> REQUIRED WORK
Below are the records; copy each line in which "without" can be found.

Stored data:
--------------------

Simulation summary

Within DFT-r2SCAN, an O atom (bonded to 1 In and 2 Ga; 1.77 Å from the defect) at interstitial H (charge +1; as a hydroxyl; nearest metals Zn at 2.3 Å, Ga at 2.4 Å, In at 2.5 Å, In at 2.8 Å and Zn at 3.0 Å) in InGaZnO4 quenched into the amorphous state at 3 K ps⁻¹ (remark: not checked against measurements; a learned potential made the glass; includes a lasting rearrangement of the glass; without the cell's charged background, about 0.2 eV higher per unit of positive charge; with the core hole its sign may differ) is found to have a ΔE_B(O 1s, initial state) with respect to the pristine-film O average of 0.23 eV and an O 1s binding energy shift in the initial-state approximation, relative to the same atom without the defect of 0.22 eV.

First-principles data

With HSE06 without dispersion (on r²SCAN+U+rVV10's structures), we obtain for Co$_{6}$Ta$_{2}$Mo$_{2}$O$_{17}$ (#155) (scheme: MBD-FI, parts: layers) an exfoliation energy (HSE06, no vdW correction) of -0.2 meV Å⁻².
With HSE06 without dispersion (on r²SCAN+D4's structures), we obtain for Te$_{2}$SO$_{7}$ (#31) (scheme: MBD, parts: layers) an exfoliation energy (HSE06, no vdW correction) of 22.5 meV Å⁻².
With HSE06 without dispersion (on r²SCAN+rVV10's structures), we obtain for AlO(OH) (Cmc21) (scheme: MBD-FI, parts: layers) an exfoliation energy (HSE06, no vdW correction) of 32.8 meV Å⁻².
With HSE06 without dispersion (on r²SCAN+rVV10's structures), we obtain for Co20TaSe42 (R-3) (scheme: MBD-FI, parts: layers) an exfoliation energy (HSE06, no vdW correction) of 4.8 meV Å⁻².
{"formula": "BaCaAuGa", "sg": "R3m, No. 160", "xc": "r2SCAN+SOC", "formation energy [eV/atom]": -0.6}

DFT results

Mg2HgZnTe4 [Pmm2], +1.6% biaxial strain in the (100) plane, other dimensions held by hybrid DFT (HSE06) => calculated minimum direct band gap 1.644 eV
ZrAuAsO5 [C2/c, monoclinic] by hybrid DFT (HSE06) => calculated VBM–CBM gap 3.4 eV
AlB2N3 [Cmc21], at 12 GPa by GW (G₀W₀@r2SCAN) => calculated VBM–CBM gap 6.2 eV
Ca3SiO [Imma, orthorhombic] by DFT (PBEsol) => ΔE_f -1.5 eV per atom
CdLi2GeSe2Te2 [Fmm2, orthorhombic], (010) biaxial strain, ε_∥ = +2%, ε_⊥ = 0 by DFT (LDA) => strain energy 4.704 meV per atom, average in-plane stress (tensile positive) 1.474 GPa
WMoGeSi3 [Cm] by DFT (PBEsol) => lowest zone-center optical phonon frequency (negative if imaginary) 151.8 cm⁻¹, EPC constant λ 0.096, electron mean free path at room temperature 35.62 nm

--------------------

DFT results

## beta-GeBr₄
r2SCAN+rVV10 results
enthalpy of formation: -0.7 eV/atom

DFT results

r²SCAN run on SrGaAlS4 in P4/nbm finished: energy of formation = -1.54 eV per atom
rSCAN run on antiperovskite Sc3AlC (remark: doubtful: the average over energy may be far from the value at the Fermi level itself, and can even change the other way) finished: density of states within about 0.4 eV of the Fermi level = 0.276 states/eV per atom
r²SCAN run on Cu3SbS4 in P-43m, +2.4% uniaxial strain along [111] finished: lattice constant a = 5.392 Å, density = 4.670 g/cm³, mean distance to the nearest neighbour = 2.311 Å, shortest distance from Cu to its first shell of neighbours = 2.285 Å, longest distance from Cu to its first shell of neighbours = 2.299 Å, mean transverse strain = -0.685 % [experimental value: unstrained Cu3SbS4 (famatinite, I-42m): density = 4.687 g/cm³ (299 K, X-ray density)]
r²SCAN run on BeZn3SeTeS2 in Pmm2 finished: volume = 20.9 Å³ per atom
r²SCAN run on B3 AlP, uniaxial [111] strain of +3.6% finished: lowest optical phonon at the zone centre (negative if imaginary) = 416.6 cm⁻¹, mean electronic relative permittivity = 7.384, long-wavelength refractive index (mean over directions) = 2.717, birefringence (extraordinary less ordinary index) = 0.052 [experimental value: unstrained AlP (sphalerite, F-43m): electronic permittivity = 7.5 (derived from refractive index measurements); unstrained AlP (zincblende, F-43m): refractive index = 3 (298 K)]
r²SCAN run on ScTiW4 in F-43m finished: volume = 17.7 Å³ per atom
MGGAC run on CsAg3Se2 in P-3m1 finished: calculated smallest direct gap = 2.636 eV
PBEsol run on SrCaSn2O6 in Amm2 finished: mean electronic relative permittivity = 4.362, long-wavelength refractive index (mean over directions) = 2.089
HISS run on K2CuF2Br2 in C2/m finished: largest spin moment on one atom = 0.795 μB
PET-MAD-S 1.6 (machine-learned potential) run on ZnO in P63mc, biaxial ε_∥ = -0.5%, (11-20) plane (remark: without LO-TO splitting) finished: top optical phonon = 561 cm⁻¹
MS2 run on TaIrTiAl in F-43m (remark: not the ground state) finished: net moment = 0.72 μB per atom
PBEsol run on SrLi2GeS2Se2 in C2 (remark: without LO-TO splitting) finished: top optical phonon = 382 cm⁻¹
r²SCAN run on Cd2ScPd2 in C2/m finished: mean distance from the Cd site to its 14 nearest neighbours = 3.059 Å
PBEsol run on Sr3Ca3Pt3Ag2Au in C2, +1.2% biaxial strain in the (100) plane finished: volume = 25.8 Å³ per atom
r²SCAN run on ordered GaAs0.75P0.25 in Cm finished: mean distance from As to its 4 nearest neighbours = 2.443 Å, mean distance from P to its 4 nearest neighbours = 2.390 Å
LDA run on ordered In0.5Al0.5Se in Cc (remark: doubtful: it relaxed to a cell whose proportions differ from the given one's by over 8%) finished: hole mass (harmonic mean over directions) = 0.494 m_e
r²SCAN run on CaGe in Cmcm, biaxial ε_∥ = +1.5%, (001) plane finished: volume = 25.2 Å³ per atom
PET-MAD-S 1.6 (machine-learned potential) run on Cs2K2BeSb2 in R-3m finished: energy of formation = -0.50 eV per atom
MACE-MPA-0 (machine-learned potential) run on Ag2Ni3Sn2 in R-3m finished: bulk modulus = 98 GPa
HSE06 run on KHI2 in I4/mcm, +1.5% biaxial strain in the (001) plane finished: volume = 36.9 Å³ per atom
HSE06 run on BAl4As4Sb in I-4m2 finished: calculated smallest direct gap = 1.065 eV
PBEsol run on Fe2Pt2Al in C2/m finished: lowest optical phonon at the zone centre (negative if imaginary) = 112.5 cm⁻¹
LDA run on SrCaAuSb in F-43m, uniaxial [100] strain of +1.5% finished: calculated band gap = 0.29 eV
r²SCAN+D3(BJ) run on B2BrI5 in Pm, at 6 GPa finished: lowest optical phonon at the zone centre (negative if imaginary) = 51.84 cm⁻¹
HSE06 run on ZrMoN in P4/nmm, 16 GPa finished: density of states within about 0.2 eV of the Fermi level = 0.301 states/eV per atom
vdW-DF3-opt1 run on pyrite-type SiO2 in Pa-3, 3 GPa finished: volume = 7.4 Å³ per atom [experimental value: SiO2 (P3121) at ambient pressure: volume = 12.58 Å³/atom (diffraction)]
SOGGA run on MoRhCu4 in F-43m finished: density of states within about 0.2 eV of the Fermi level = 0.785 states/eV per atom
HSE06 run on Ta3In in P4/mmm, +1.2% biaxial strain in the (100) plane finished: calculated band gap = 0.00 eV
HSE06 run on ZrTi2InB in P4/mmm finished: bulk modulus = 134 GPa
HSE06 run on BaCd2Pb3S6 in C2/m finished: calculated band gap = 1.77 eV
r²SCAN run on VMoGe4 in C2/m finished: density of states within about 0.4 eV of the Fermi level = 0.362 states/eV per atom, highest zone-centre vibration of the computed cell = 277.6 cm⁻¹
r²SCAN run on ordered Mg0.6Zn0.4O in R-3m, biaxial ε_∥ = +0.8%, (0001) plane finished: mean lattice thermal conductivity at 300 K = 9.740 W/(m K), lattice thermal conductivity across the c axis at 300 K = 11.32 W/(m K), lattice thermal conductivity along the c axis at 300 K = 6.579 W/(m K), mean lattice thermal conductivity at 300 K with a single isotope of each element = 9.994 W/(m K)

--------------------

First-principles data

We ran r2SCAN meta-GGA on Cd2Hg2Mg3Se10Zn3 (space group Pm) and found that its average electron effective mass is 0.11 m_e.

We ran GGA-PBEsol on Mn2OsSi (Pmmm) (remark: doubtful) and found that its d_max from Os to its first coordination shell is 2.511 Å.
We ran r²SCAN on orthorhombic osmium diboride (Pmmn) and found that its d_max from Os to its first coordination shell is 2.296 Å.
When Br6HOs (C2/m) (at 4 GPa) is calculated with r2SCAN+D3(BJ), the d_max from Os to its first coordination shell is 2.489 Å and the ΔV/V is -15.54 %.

--------------------

> OUTPUT FOR THIS EXERCISE
Within DFT-r2SCAN, an O atom (bonded to 1 In and 2 Ga; 1.77 Å from the defect) at interstitial H (charge +1; as a hydroxyl; nearest metals Zn at 2.3 Å, Ga at 2.4 Å, In at 2.5 Å, In at 2.8 Å and Zn at 3.0 Å) in InGaZnO4 quenched into the amorphous state at 3 K ps⁻¹ (remark: not checked against measurements; a learned potential made the glass; includes a lasting rearrangement of the glass; without the cell's charged background, about 0.2 eV higher per unit of positive charge; with the core hole its sign may differ) is found to have a ΔE_B(O 1s, initial state) with respect to the pristine-film O average of 0.23 eV and an O 1s binding energy shift in the initial-state approximation, relative to the same atom without the defect of 0.22 eV.
With HSE06 without dispersion (on r²SCAN+U+rVV10's structures), we obtain for Co$_{6}$Ta$_{2}$Mo$_{2}$O$_{17}$ (#155) (scheme: MBD-FI, parts: layers) an exfoliation energy (HSE06, no vdW correction) of -0.2 meV Å⁻².
With HSE06 without dispersion (on r²SCAN+D4's structures), we obtain for Te$_{2}$SO$_{7}$ (#31) (scheme: MBD, parts: layers) an exfoliation energy (HSE06, no vdW correction) of 22.5 meV Å⁻².
With HSE06 without dispersion (on r²SCAN+rVV10's structures), we obtain for AlO(OH) (Cmc21) (scheme: MBD-FI, parts: layers) an exfoliation energy (HSE06, no vdW correction) of 32.8 meV Å⁻².
With HSE06 without dispersion (on r²SCAN+rVV10's structures), we obtain for Co20TaSe42 (R-3) (scheme: MBD-FI, parts: layers) an exfoliation energy (HSE06, no vdW correction) of 4.8 meV Å⁻².
PET-MAD-S 1.6 (machine-learned potential) run on ZnO in P63mc, biaxial ε_∥ = -0.5%, (11-20) plane (remark: without LO-TO splitting) finished: top optical phonon = 561 cm⁻¹
PBEsol run on SrLi2GeS2Se2 in C2 (remark: without LO-TO splitting) finished: top optical phonon = 382 cm⁻¹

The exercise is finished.